You hear it all around from global warming alarmists: Arctic Sea ice is melting at an “irreversible” rate due to global warming, and it won’t be able to recover. But it seems the reports of Arctic Sea ice disappearance have been greatly exaggerated:
In fact, Arctic sea ice extent as a whole seems to be stabilizing despite this year’s record low maximum in February. NSIDC data shows Arctic sea ice extent is currently within the normal range based on the 1981 to 2010 average extent.
“Global sea ice is at a record high, another key indicator that something is working in the opposite direction of what was predicted,” Dr. Benny Peiser, director of the Global Warming Policy Forum, told the U.K. Express in January.
“Most people think the poles are melting… they’re not,” he said. “This is a huge inconvenience that reality is now catching up with climate alarmists, who were predicting that the poles would be melting fairly soon.”
The Arctic Sea ice trends are actually quite variable.
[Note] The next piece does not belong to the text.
# Values estimated by a neural network (not calculations)

1. Fe4C13O12S4 (space group P-1, no. 2): ML-DFT-r2SCAN (remark: without LO-TO splitting) highest phonon wavenumber at q = 0 (without LO–TO splitting) 2041 cm^-1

About as variable as glacier melt, actually. Which means that the only way to create a compelling trend is to cherry-pick data. Which seems to be just about exactly what global warming alarmists have been doing.
This continues a much more predictable trend among global warming scientists. You can’t entirely blame them. The fact is that creating predictions for complex and highly variable natural phenomena is a bit of a crap shoot. Things seem to be going a certain direction until they’re not. And even when you are able to accurately graph certain trends, the causation for those trends is not necessarily any easier to ascertain. Even if there has been a warming or a melting trend, that doesn’t necessarily mean that human involvement or greenhouse gases are to blame.
And the vanishing point on these trends continues to fluctuate. Some climate scientists are saying that the Arctic Sea will be free of ice during summers as soon as 2040. They thought it might be earlier than that just a few years ago. But the change of things keeps changing, and coming up with accurate long-term predictions continues to be aiming at a moving target. The only thing that hasn’t changed is the agenda. And that’s what really concerns me.